▶ _Work instructions_
According to the commit message about the KVM lpage_info overflow, which selftest showed the KASAN splat?

▶ _Text provided_
━━━━━━━━━━

Go to file
Rick Edgecombe 048cc4a028 KVM: x86/mmu: x86: Don't overflow lpage_info when checking attributes
commit 992b54bd08 upstream.

Fix KVM_SET_MEMORY_ATTRIBUTES to not overflow lpage_info array and trigger
KASAN splat, as seen in the private_mem_conversions_test selftest.

When memory attributes are set on a GFN range, that range will have
specific properties applied to the TDP. A huge page cannot be used when
the attributes are inconsistent, so they are disabled for those the
specific huge pages. For internal KVM reasons, huge pages are also not
allowed to span adjacent memslots regardless of whether the backing memory
could be mapped as huge.

What GFNs support which huge page sizes is tracked by an array of arrays
'lpage_info' on the memslot, of ‘kvm_lpage_info’ structs. Each index of
lpage_info contains a vmalloc allocated array of these for a specific
supported page size. The kvm_lpage_info denotes whether a specific huge
page (GFN and page size) on the memslot is supported. These arrays include
indices for unaligned head and tail huge pages.

━━━━━━━━━━

▶ _Data section_
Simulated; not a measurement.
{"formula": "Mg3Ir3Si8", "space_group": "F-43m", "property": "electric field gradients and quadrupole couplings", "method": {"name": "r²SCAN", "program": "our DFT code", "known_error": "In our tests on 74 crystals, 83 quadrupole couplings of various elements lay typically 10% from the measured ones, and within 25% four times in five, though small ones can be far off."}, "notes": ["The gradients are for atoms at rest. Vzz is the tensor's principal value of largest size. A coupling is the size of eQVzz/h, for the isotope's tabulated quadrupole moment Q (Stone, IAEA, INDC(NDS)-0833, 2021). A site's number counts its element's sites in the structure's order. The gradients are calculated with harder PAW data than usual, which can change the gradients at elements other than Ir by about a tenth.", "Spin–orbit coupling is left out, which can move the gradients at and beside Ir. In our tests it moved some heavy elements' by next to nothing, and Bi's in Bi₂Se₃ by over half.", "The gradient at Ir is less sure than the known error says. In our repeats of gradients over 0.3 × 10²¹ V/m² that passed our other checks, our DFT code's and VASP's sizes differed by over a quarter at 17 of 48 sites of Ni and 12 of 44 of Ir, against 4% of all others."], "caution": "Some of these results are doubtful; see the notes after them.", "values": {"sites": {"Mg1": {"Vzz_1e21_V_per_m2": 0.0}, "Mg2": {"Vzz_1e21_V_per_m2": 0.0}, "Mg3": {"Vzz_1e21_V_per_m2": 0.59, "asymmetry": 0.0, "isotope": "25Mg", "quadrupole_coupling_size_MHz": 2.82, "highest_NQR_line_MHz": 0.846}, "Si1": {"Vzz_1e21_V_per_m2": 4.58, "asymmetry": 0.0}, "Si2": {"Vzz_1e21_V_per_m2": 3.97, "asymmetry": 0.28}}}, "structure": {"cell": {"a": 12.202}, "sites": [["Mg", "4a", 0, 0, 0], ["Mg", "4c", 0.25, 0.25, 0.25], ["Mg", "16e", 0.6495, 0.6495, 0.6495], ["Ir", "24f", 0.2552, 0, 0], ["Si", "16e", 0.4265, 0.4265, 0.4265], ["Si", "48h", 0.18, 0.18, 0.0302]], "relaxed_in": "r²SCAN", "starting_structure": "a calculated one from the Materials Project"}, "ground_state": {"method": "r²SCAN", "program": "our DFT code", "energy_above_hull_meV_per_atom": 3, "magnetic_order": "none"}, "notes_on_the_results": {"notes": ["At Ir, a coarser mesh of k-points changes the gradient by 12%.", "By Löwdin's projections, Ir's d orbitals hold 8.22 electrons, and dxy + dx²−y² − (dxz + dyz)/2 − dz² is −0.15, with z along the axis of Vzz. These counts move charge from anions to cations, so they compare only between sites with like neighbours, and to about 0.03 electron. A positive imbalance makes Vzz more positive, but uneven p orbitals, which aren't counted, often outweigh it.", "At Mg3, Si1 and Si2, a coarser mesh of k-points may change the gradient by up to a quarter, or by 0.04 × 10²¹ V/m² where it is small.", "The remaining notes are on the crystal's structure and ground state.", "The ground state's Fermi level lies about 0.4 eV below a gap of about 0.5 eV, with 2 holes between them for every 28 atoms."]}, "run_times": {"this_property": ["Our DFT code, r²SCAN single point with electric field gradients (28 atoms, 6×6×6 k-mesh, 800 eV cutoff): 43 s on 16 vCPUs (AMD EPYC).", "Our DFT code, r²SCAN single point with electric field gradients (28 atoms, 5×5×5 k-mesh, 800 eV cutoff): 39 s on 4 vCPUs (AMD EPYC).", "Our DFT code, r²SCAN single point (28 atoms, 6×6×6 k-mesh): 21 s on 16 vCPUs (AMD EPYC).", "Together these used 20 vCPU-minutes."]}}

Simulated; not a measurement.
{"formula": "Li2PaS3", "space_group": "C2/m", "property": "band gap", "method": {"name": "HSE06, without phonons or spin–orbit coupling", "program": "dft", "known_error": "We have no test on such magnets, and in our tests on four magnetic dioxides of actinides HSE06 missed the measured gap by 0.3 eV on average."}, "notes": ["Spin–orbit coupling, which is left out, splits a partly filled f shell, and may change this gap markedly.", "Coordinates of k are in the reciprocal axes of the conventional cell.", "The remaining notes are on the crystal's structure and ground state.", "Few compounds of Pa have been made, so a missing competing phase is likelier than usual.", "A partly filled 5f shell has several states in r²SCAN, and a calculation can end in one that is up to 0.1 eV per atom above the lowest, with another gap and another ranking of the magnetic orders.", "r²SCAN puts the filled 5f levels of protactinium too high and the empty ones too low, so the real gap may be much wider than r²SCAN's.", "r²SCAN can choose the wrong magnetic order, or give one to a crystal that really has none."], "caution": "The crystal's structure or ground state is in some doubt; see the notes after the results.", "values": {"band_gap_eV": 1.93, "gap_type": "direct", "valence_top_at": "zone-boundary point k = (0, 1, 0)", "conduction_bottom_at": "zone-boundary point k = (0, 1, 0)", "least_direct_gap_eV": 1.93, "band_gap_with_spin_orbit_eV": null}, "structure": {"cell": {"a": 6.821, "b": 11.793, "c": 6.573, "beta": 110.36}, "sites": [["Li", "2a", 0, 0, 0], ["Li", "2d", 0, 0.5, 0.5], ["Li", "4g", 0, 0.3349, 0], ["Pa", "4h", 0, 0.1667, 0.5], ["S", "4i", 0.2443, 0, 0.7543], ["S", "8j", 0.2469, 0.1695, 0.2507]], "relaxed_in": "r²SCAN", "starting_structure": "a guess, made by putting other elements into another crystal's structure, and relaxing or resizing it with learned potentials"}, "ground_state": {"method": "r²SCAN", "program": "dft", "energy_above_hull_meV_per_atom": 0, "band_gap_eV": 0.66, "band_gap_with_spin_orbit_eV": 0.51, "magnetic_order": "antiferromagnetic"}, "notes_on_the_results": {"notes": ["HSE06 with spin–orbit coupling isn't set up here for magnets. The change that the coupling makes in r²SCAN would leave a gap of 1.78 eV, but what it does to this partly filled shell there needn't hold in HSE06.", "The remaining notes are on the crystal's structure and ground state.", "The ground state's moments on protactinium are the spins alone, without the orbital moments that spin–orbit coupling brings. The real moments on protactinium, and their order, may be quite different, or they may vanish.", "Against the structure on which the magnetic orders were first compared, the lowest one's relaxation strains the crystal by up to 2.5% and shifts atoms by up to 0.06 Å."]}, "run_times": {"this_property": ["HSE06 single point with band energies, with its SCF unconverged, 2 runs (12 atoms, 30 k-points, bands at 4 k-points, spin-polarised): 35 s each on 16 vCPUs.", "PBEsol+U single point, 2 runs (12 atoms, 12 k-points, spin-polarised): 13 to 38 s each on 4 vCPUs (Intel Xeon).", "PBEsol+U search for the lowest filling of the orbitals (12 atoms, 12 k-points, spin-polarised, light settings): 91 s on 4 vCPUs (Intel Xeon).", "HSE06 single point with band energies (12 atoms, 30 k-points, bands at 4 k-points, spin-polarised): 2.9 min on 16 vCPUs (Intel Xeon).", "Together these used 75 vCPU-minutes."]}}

━━━━━━━━━━

▶ _Expected answer_
private_mem_conversions_test